Angelina Jolie: Stay the Course
Will she ever eat lunch in Hollywood again?
My visit left me even more deeply convinced that we not only have a moral obligation to help displaced Iraqi families, but also a serious, long-term, national security interest in ending this crisis.
Today’s humanitarian crisis in Iraq — and the potential consequences for our national security — are great. Can the United States afford to gamble that 4 million or more poor and displaced people, in the heart of Middle East, won’t explode in violent desperation, sending the whole region into further disorder?
What we cannot afford, in my view, is to squander the progress that has been made. In fact, we should step up our financial and material assistance. UNHCR has appealed for $261 million this year to provide for refugees and internally displaced persons. That is not a small amount of money — but it is less than the U.S. spends each day to fight the war in Iraq. I would like to call on each of the presidential candidates and congressional leaders to announce a comprehensive refugee plan with a specific timeline and budget as part of their Iraq strategy.

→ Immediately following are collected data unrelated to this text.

DFT results

Q: What does DFT-PBE give for cubic CoFeNi2 (space group F-43m, #216) (external pressure of 9 GPa)?
A: The lattice parameter a is 5.557 angstrom, the D_calc is 8.986 g/cm3, the ⟨d_NN⟩ is 2.406 angstrom, the minimum distance from Co to its nearest neighbors is 2.406 angstrom, the distance from cobalt to the furthest atom in its first coordination sphere is 2.406 angstrom and the change in cell volume is -4.197 %.

Task: estimate the DFT-PBE result for SrSc2NbO6 (space group R32) (on the lattice of SrSc2TiO6).
Answer: density of electronic states g(E) within roughly 0.2 eV on either side of the Fermi level 0.571 states/eV per atom

Q: What does DFT-PBEsol give for rhombohedral BrClK2O6 (space group R3m, #160) (+1.2% uniaxial strain parallel to [1-100])?
A: The lattice parameter a is 5.887 angstrom, the c-axis lattice parameter is 16.94 angstrom, the D_calc is 2.857 g/cm3, the ⟨d_NN⟩ is 1.840 angstrom, the minimum distance from Cl to its nearest neighbors is 1.507 angstrom and the distance from chlorine to the furthest atom in its first coordination sphere is 1.508 angstrom.

Task: estimate the rigid-ion Morse (force field) result for tetragonal O2Zr (+1% uniaxial strain parallel to [110]) (remark: doubtful).
Answer: strain energy per atom 2.153 meV atom⁻¹ and uniaxial normal stress (compression negative) 6.249 GPa

Q: What does PET-OMAD-S (machine-learned potential) give for orthorhombic AsPPt10Tl2 (space group Pmmm, #47)?
A: The minimum optical phonon frequency ω_min at the Γ point (imaginary modes negative) is 52.65 cm⁻¹.

Task: estimate the MEAM (force field) result for trigonal Co5MnNi4 (space group P3m1, #156) (-1.5% uniaxial strain parallel to [1-100]).
Answer: strain energy per atom 1.910 meV atom⁻¹ and uniaxial normal stress (compression negative) -3.689 GPa

Q: What does r2SCAN+rVV10 give for tetragonal NiPtRu2 (space group P4/mmm, #123) (+2.4% strain along [100], no Poisson relaxation)?
A: The density of electronic states g(E) within roughly 0.2 eV on either side of the Fermi level is 1.578 states/eV per atom and the Fermi velocity averaged over the Fermi surface is 3.212 10⁵ m/s.

Q: What does r2SCAN+D3(BJ) give for orthorhombic Cd2MgO4Sn (space group Amm2, #38) (-2% uniaxial strain parallel to [010])?
A: The electron effective mass m* is 0.35 m_0.

Task: estimate the WC result for tetragonal HfN2Zr (space group P4/mmm, #123).
Answer: density of electronic states g(E) within roughly 0.2 eV on either side of the Fermi level 0.308 states/eV per atom and Fermi velocity averaged over the Fermi surface 10.15 10⁵ m/s

Q: What does DFT-PBE give for orthorhombic Hf2NbO8Zr (space group Pmm2, #25) (+1.5% strain along [100], no Poisson relaxation)?
A: The ⟨d_NN⟩ is 2.068 angstrom, the minimum distance from Nb to its nearest neighbors is 2.044 angstrom and the distance from niobium to the furthest atom in its first coordination sphere is 2.063 angstrom.

Q: What does GLLB-SC give for a 2D form of MoS6W2?
A: The computed E_g is 2.50 eV.

Q: What does DFT (LDA) give for hexagonal CSSb2 (space group P6_3/mmc, #194)?
A: The density of electronic states g(E) within roughly 0.2 eV on either side of the Fermi level is 0.246 states/eV per atom.

Q: What does DFT-PBEsol give for trigonal Mo3Re7 (space group P3m1, #156) (external pressure of 10 GPa)?
A: The lattice parameter a is 2.729 angstrom, the c-axis lattice parameter is 22.44 angstrom, the D_calc is 18.27 g/cm3, the ⟨d_NN⟩ is 2.699 angstrom, the minimum distance from Mo to its nearest neighbors is 2.729 angstrom and the distance from molybdenum to the furthest atom in its first coordination sphere is 2.851 angstrom.

Q: What does PET-OMat-S+D3(BJ) (machine-learned potential) give for monoclinic BiCs2O4V (space group C2, #5)?
A: The K_0 is 23 GPa.

Q: What does HSE06@PBE give for tetragonal Hf2O8SiSn (space group I-4m2, #119) (under biaxial strain of -1.5% in the (110) plane)?
A: The computed E_g is 5.51 eV.

Task: estimate the DFT-r2SCAN result for cubic MgMnO3 (space group Pm-3m, #221).
Answer: volume 10.0 Å3/atom

Task: estimate the DFT-PBE result for orthorhombic As2PbS4 (space group Pnma, #62).
Answer: orientationally averaged effective hole mass (harmonic average) 0.861 m_0

Task: estimate the MACE-MPA-0 (machine-learned potential) result for orthorhombic LuN3Sc2 (space group Immm, #71).
Answer: K_0 193 GPa

Q: What does vdW-DF2 give for 2H-Te2W?
A: The volume is 29.6 Å3/atom.

Q: What does DFT-PBE give for KAlZr2O6 (space group Amm2)?
A: The E_f is -2.85 eV atom⁻¹.

Q: What does DFT-PBE give for a 2D form of MoReTe4?
A: The work function φ is 4.32 eV.

Q: What does DFT-PBEsol give for orthorhombic AlAs3Ga2 (space group Imm2, #44) (under biaxial strain of -0.8% in the (001) plane)?
A: The strain energy per atom is 1.006 meV atom⁻¹ and the mean biaxial stress (tension positive) is -0.896 GPa.

Q: What does DFT-PBEsol give for WC-type NNb (space group P-6m2, #187)?
A: The density of electronic states g(E) within roughly 0.2 eV on either side of the Fermi level is 0.117 states/eV per atom and the E − E_WZ is -451.5 meV atom⁻¹.

Task: estimate the PBE+D3(BJ) result for I (space group Fmmm) (at 2 GPa).
Answer: volume 36.6 Å3/atom
In the lab, I (Cmce) at ambient pressure shows a volume of 41.15 Å³/atom (100 K, diffraction).

Task: estimate the DFT (LDA) result for tetragonal Ge2HfNbO8 (space group I-4m2, #119) (remark: doubtful: it includes the strain energy of another functional's geometry).
Answer: E_f -2.57 eV atom⁻¹

Task: estimate the DFT-PBEsol result for AgCuSn (space group I4mm) (at 4 GPa).
Answer: volume 16.6 Å3/atom

Task: estimate the MACE-MPA-0+D3(BJ) (machine-learned potential) result for monoclinic AlO6Y3 (space group Cm, #8) (remark: without LO-TO splitting).
Answer: highest phonon wavenumber at q = 0 (without LO–TO splitting) 717 cm⁻¹

Q: What does DFT (LDA) give for orthorhombic GeO4Si (space group Cmmm, #65)?
A: The computed minimum direct band gap is 3.346 eV.

Task: estimate the DFT-PBEsol result for Mg3Au (space group P63/mmc).
Answer: computed E_g 0.00 eV

Q: What does DFT-PBE give for tetragonal AlCr3GaMn (space group P4mm, #99)?
A: The computed E_g is 0.00 eV.

Q: What does optB86b-vdW give for tetragonal CoGe2S4Zn (space group P4/mmm, #123) (remark: doubtful)?
A: The maximum local spin moment is 0.748 Bohr magnetons.

Q: What does MACE-MPA-0 (machine-learned potential) give for hexagonal LuMg2 (space group P6_3/mmc, #194)?
A: The E_f is 0.03 eV atom⁻¹.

As for the question of whether the surge is working, I can only state what I witnessed: U.N. staff and those of non-governmental organizations seem to feel they have the right set of circumstances to attempt to scale up their programs. And when I asked the troops if they wanted to go home as soon as possible, they said that they miss home but feel invested in Iraq. They have lost many friends and want to be a part of the humanitarian progress they now feel is possible.
It seems to me that now is the moment to address the humanitarian side of this situation. Without the right support, we could miss an opportunity to do some of the good we always stated we intended to do. [Angelina Jolie in the Washington Post]
Jolie’s opinion wouldn’t have much significance if it weren’t so utterly against the grain of prevailing Hollywood views, and I commend her courage and independence in speaking it. There is nothing humanitarian or compassionate about abandoning a nation to terror and genocide without giving that nation the opportunity to establish basic social order. We did not break Iraq, but we accepted the responsibility to help Iraq fix itself. Critics rightly attacked the Bush Administration’s failure to foresee the immense task of reestablishing that order. Many of those same critics are even more short-sighted for their own failure to consider the consequences of surrender to Al Qaeda.
A related interesting fact is that McCain outpolls Obama by ten points on who would handle the Iraq war best. Even the famously liberal Pew Institute shows growing optimism. Americans wish they had never become involved in Iraq, but by a margin of 53-39, they now believe that our effort there will suceed. Pray that it continues to be justified. Public opinion does tend to lag well behind events on the ground when the news media are so reluctant to report on how those events have changed.